Together meets a beautiful actress, model, activist and mum.
Wearing a sheer black Chloe dress and high heels, Charlize Theron, 38, epitomizes glamour. Tanned and fit, she’s in Los Angeles to promote her latest movie, A Million Ways to Die in the West.
The Oscar-winning actress and model is mother to Jackson, 2, whose adoption was announced in March 2012.
Born on a farm in Benoni, near Johannesburg (her first language is Afrikaans), she endured a tumultuous childhood. Her father, an alcoholic, physically attacked her mother and threatened both her mother and her while drunk. Theron’s mother then shot and killed him in self-defence and her mother faced no charges.
Currently in a relationship with Sean Penn since February 2014, she was formerly linked to Stuart Townsend with whom she starred in Trapped and Head in the Clouds. She was also romantically linked to Third Eye Blind front man Stephan Jenkins and actor Craig Bierko.

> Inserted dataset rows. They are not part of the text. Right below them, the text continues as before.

DFT results

With DFT (r2SCAN), we obtain for MgNa2H4 in I4/mmm, tetragonal (remark: doubtful) an effective mass of electrons of 0.59 m_0.

With PBEsol+SOC, we obtain for PtCo in P-3m1, trigonal an average DOS within approximately ±0.2 eV of the Fermi level of 0.777 states/eV per atom, a largest on-site spin moment of 1.851 μ_B and a largest orbital moment magnitude on any atom of 0.086 μ_B. When PtCo (CuAuI type, P4/mmm) is measured, the ordered moment is 1.6 μB (for Co, atomically ordered).

With DFT (PBEsol), we obtain for BiInK2I6 in R3, rhombohedral a hole eff. mass (directional harmonic avg.) of 0.166 m_0, a G_H of 4.10 GPa, an isotropic Young's modulus in the Voigt–Reuss–Hill (VRH) scheme of 11.18 GPa, an elastic stiffness constant C11 of 20.19 GPa and an elastic stiffness constant C12 of 12.68 GPa.

Calculations on Ag3Pd in P6_3/mmc, hexagonal with SCAN yield an average DOS within approximately ±0.2 eV of the Fermi level of 0.279 states/eV per atom.

Calculations on Pd6AuCu in P4/mmm (+2.4% uniaxial strain along [001], other dimensions held) with EAM (force field) yield an energy difference ΔE with respect to the unstrained lattice of 5.362 meV atom⁻¹ and a σ (uniaxial, tension positive) of 4.733 GPa.

With MGGAC, we obtain for Ir4Nb3HfCa2 in C222, orthorhombic (pressurized to 2 GPa) an average DOS within approximately ±0.2 eV of the Fermi level of 0.363 states/eV per atom.

Calculations on Sr6IrO in P-31m (on the lattice of Ba6IrO) with hybrid DFT (HSE06) (remark: doubtful: the average over energy may be far from the value at the Fermi level itself, and can even change the other way) yield an average DOS within approximately ±0.2 eV of the Fermi level of 0.615 states/eV per atom.

With SCAN, we obtain for InAuZr in P4_2/mmc, tetragonal (remark: doubtful: it includes the strain energy of another functional's geometry) an energy relative to the F-43m ordering of 333.0 meV atom⁻¹.

With r2SCAN+D3(BJ), we obtain for GaRuCl6 in R-3, rhombohedral a largest on-site spin moment of 0.747 μ_B.

Calculations on Mn4Pt5Ni in P4/mmm (at 1.5 GPa) with DFT (r2SCAN) yield a calculated band-gap energy of 0.00 eV.

Calculations on TiCdBaSe4 in P2_1/m, monoclinic with SevenNet-0 (machine-learned potential) yield a ΔE_f of -1.21 eV/atom.

Calculations on Ru8Pt in I4/mmm, tetragonal with DFT (PBEsol) yield a volume per atom of 13.5 Å³ per atom.

Calculations on Bi2RaO6 in P-31m, trigonal with hybrid DFT (HSE06) yield a ΔE_f of -1.34 eV/atom.

With SevenNet-l3i5 (machine-learned potential), we obtain for GaTlF6 in R-3, rhombohedral a volume per atom of 14.8 Å³ per atom.

With WC, we obtain for CrTaNbN3 in P3m1 an average DOS within approximately ±0.2 eV of the Fermi level of 0.395 states/eV per atom, a spin polarization near the Fermi level of -18.09 % and a largest on-site spin moment of 2.010 μ_B.

With PBEsol+SOC, we obtain for AgGdOSe in P4/nmm, tetragonal an effective mass of electrons of 0.19 m_0.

Did you train for this role? Lots of guns?
I’ve had to do stuff like that in movies all the time so there’s a sense of learning that one carries onto the next one. And I did a lot of that on Fury Road actually, where for a month I focused on it. I just had to learn the spinning thing and stuff like that.
So no practicing on the shooting range?
Seth (McFarlane) and I went and practiced together. I think one day we shot something and then it was freezing and we looked at each other and we were like, ‘This isn’t fun.’ It got so cold. (Laughs) Yeah, and then that was it.
How has motherhood changed you? Have you sensed a difference in your needs as far as work goes?
I try to get more sleep. (Laughter) I have to organize things better, but overall, I have heard people say that once they have children they don’t want to work on dark material, but that hasn’t happened for me. If anything, having a child has just made me want to be more creative and ask bigger questions and have more interests in things that might be uncomfortable. I think we all have different responses, but for me that’s definitely been like that. I didn’t look at my slate and go, ‘No, I can’t do that movie now that I have a kid.’
He just gives me energy to want to do more and explore more.
Did you feel like you didn’t get the chance to show your funny bone often enough or did you wish for more comedic roles?
I always say this: I am in no position to complain. I work a lot, and I work on things that I really want to work on. I am a very, very blessed human being in general. So, for me to complain about anything is silly. I don’t do a lot of comedy, but I don’t necessarily complain about that because it has to be a very specific thing. I get a lot of stuff offered to me, but it’s not just necessarily stuff that I feel is funny.
So when this came to me, I saw the potential, and I really fucked up the first meeting with Seth, and so I fought for it, and in the sense that I knew that I had a bad meeting with him and I had 104 fever and I had come back from Namibia, and from shooting in the desert and I was a wreck and literally got off the plane and I met him. I was in a winter coat shivering, and I had no hair and he was just like ‘Who are you?’ (Laughter) And it was the holidays, and I just remember waking up every day and sitting on this beautiful beach and thinking, ‘God, I really messed that up.’ So I thought to myself that I should call him and tell him that I want to meet with him again. So when this stuff comes around I fight for it.